Let $[a, b] \subseteq \mathbb{R}$ be a
D544: Closed real interval such that
(i) |
\begin{equation}
a < b
\end{equation}
|
(ii) |
$f : [a, b] \to \mathbb{R}$ is a D5231: Standard-continuous real function on $[a, b]$
|
(iii) |
$f$ is a D5614: Differentiable real function at $x_0 \in (a, b)$
|
(iv) |
One of the following statements is true
(a) |
\begin{equation}
\exists \, r > 0 :
\forall \, x \in (x_0 - r, x_0 + r) :
f(x_0) \geq f(x)
\end{equation}
|
(b) |
\begin{equation}
\exists \, r > 0 :
\forall \, x \in (x_0 - r, x_0 + r) :
f(x_0) \leq f(x)
\end{equation}
|
|
Without loss of generality, we may assume that $x_0$ is a local maximum for $f$.

=======

ABOUT THIS EXERCISE — According to the text about a differentiable real function on a closed real interval, what may be assumed about $x_0$ without loss of generality?

DATA PROVIDED —
=======

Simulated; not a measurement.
{"formula": "ScF3", "space_group": "Pm-3m", "property": "the electronic and static permittivities, Born charges and optical vibrations at Γ", "method": {"name": "the dielectric response, starting from the crystal as relaxed in HSE06+D3", "program": "our DFT code", "run_in": "HSE06+D3", "as_run": ["Our DFT code calculated the response to a field and the vibrations at Γ by perturbation theory in HSE06+D3, for the relaxed crystal."], "by_quantity": ["birefringence: HSE06+D3, of the electrons alone, at long wavelengths; in size", "refractive index: HSE06+D3, of the electrons alone, at long wavelengths"], "in_general": "Perturbation theory gives the electronic permittivity and, except in most magnets, the Born charges. Where it can't take the ground state's functional, another stands in. Harmonic vibrations give the ions' part. Against measurements, r²SCAN's electronic permittivity was typically 5% off (HSE06's 2%), at worst 31% high or 66% low, and the top frequency 3%. Across 120 crystals, r²SCAN's static permittivity was typically 4% off below 20, and 21% above. Our DFT code gives the electrons' response and force constants. A repeat uses VASP. Our own scripts take slopes where runs give only forces or Berry phases, impose symmetry and sum rules, find the modes, and apply Gonze and Lee's formulas."}, "notes": ["Our DFT code calculated the response to a field and the vibrations at Γ by perturbation theory in HSE06+D3, for the relaxed crystal."], "values": {"electronic_permittivity": 2.02, "static_permittivity": 6.9, "refractive_index": 1.42, "birefringence": 0, "lowest_optical_vibration_at_Γ_in_cm⁻¹": 134, "highest_vibration_at_Γ_without_the_longitudinal_shift_in_cm⁻¹": 476, "highest_vibration_at_Γ_with_the_longitudinal_shift_in_cm⁻¹": 677}, "structure": {"cell": {"a": 4.018}, "sites": [["Sc", "1a", 0, 0, 0], ["F", "3d", 0.5, 0, 0]], "relaxed_in": "HSE06+D3", "starting_structure": "a measured one from the Crystallography Open Database"}, "notes_on_the_results": {"notes": ["Electronic permittivity ε∞, with the ions held: 2.02. Well below the gap and above the vibrations, the mean gives a refractive index of 1.420.", "Born charges in e, as means over directions: Sc +3.81, F −1.27 (principal values −2.48, −0.66 and −0.66).", "Static permittivity, with the ions free and the cell held: 6.95. Of the 4.93 that the ions add to the mean, 3.19 comes from the vibration at 203 cm⁻¹ (kinetic energy 63% F and 37% Sc) and 1.73 from that at 476 cm⁻¹ (81% F and 19% Sc). The polar vibrations' mean frequency, weighted by what each adds and taken over inverse squares, is 241 cm⁻¹.", "Optical vibrations at Γ, without the longitudinal shift, in cm⁻¹: 134 (×3), 203* (×3), 476* (×3). Those marked * are infrared-active. The lowest one's kinetic energy is 100% F, and the highest one's 81% F and 19% Sc. With the field that a long polar wave brings, the highest frequency in any direction is 677 cm⁻¹, and that vibration's kinetic energy is 64% F and 36% Sc."]}, "run_times": {"this_calculation": ["Our DFT code, HSE06+D3 DFPT Γ-point phonons with their ground state (4 atoms, 128 k-points): 54 s on 16 vCPUs (Intel Xeon).", "Our DFT code, HSE06 single point (4 atoms, 54 k-points): 4 s on 16 vCPUs (AMD EPYC).", "Our DFT code, HSE06 DFPT permittivity and Born charges with their ground state (4 atoms, 54 k-points): 12 s on 16 vCPUs (Intel Xeon).", "Together these used 19 vCPU-minutes."]}}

=======

RESPONSE BOX — That $x_0$ is a local maximum for $f$.